To paraphrase Christopher Nolan‘s “The Dark Knight,” we don’t get the prestige filmmakers we need, we get the ones we deserve. And one of the ones we seemingly deserve is Nolan himself, a filmmaker with a keen visual sense but also one who undercuts the big, challenging ideas of his movies with unnecessarily tidy resolutions.
In that respect, “Interstellar” may represent an apotheosis of sorts, as it illustrates the very best and the very worst of Nolan as a writer-director. On the plus side, there’s a stunning portrayal of how far-reaching space travel might work, a glimpse at an apocalyptic near-future that’s both brilliantly written (no year is mentioned, and we’re left to glean together important bits of information that zip by in conversation) and designed (the clothes, the cars, and the tech are almost entirely late-20th century), and a vision of robots like nothing I’ve ever seen in a movie.
Weighing against that, without getting into spoilers, is a third act of staggering wrongheadedness, along with female characters whose intellect takes a backseat to their exploding emotionalism and rage. Nolan is, presumably, among a handful of filmmakers who gets to do whatever he wants with minimal studio intrusion, but the resolution of “Interstellar” feels so inorganic that you’d swear it was concocted by a Glendale focus group.
That ending feels like such a betrayal because so much of what comes before it manages to be truly stunning, particularly in the 70mm IMAX version, thanks to the art department, the visual effects team, and cinematographer Hoyte van Hoytema (“Her”). We open with interviews with elderly Midwesterners remembering crop failure and wind storms, and they would appear to be talking about the Dust Bowl of the 1930s until we see a table being set, where someone dusts off a plate, a glass — and a laptop computer.

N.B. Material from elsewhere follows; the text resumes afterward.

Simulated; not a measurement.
{"formula": "Sc3CrO6", "space_group": "R-3", "property": "the optical frequencies, with the atoms that move in each", "method": {"name": "lattice dynamics at Γ, starting from the crystal as relaxed in optB86b-vdW", "program": "VASP 6.6.1", "run_in": "optB86b-vdW", "as_run": ["VASP calculated the vibrations at Γ from displacements in optB86b-vdW, for the relaxed crystal, in its magnetic order."], "in_general": "The harmonic frequencies at the zone centre of the primitive cell are calculated in the ground state's own method and magnetic order, for a metal or an insulator. They leave out the longitudinal shift, anharmonicity and the rest of the zone, so they can't show that a crystal is stable. Against 15 or more crystals' measurements, r²SCAN's and HSE06's highest frequency was typically 2 or 3% off, more if soft. Our DFT code gives the force constants, or VASP the forces on displaced atoms, from which our own scripts take them. The scripts impose the crystal's symmetry and the acoustic sum rule, and find the modes."}, "notes": ["VASP calculated the vibrations at Γ from displacements in optB86b-vdW, for the relaxed crystal, in its magnetic order."], "values": {"lowest_optical_vibration_at_Γ_in_cm⁻¹": 160, "highest_vibration_at_Γ_without_the_longitudinal_shift_in_cm⁻¹": 676}, "structure": {"cell": {"a": 8.771, "c": 10.202}, "sites": [["Sc", "18f", 0.0431, 0.2675, 0.2043], ["Cr", "3a", 0, 0, 0], ["Cr", "3b", 0, 0, 0.5], ["O", "18f", 0.0241, 0.2082, 0.4006], ["O", "18f", 0.0275, 0.1869, 0.8787]], "relaxed_in": "optB86b-vdW", "starting_structure": "a calculated one from the Alexandria database"}, "notes_on_the_results": {"notes": ["Optical vibrations at Γ in cm⁻¹, each with the element that has the largest share of its kinetic energy: 160 (×2, 57% Sc), 167 (50% Sc), 206 (90% Sc), 215 (×2, 42% Cr), 227 (×2, 85% Sc), 235 (65% Sc), 246 (91% Sc), 265 (×2, 51% Sc), 276 (64% Cr), 304 (×2, 38% O), 309 (×2, 63% O), 319 (60% O), 323 (58% O), 324 (×2, 44% O), 342 (67% O), 349 (×2, 55% O), 365 (×2, 61% O), 375 (82% O), 380 (×2, 62% Sc), 391 (×2, 62% O), 392 (93% O), 392 (76% O), 411 (×2, 86% O), 416 (66% O), 421 (×2, 61% O), 423 (79% O), 440 (97% O), 459 (58% O), 461 (×2, 77% O), 503 (×2, 93% O), 517 (75% O), 523 (×2, 89% O), 557 (×2, 99% O), 580 (96% O), 616 (×2, 91% O), 622 (×2, 97% O), 644 (96% O), 676 (98% O). In a polar crystal these are the transverse frequencies.", "Each element's frequency in cm⁻¹, if one of its atoms moved in every primitive cell, all in step, with the other atoms held, as a root mean square over sites and directions: Sc 301, Cr 331 and O 453. The root mean square of all the frequencies at Γ, with the three acoustic ones as zero, is 401 cm⁻¹."]}, "run_times": {"this_calculation": ["VASP, optB86b-vdW forces in one displaced cell for Γ phonons, 20 runs (20 atoms, 81 k-points, spin-polarised): 7.8 to 21 min each on 16 vCPUs, summing to 3.9 h."]}}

In this retro-future, we meet Cooper (Matthew McConaughey), one of the last pilots to work at NASA before the agency was dissolved, since the lack of food on Earth took priority over reaching the stars. The widowed Coop runs a family farm with his father-in-law Donald (John Lithgow), son Tom (Timothée Chalamet, “Men, Women and Children”), and daughter Murph (Mackenzie Foy, “The Conjuring”).
The latter is convinced that there are ghosts in her room, knocking objects off shelves and sending her messages via Morse code. Coop is skeptical until he realizes that lines of dust left on her floor after a windstorm are actually binary code, giving the coordinates to what turns out to be the very last NASA base, where Coop’s old mentor Professor Brand (Michael Caine) is overseeing a launch to track down three previous missions that were intended to find a new home for the human race.
Coop must leave behind his family, including a very upset Murph, for the mission, accompanied by Brand’s daughter (Anne Hathaway), two other astronauts, and the sarcastic and boxy (but surprisingly versatile) android TARS (voiced by Bill Irwin).
All the setup is fascinating, as is the space travel, particularly when they journey to planets near a black hole, meaning that for every hour that the landing party spends on the surface, seven years will elapse for the crew member orbiting in the spacecraft. Cliffhanger sequences involving slow, giant tidal waves and docking with an out-of-control ship demonstrate the director’s (and editor Lee Smith’s) proficiency. For much of the film, Nolan (who co-wrote with his brother Jonathan) seems to be unafraid to allow this big-budget extravaganza to tell a story that’s about pain and loss and melancholy and sacrifice.
Until it’s not that anymore, and “Interstellar” becomes thuddingly prosaic. Worse, Hathaway and Jessica Chastain (as adult Murphy) both get saddled playing brilliant women who are nonetheless ruled by their, you know, lady feelings, before ultimately capitulating to the men around them, even though the men aren’t that stable themselves. (A movie about traveling to the ends of the universe only to find daddy issues? Didn’t McConaughey already make that movie, and wasn’t it called “Contact”?)
Nolan also seemingly can’t help himself from drowning out many of the dialogue scenes with ribcage-jiggling bass notes from pipe organs and string sections, which basically try to do for “Interstellar” what “bwaaaaahhh” did for “Inception.”
“Interstellar” is a film that isn’t afraid to brush up against the edges of infinity; it’s just too bad it has no idea how to navigate the voyage back.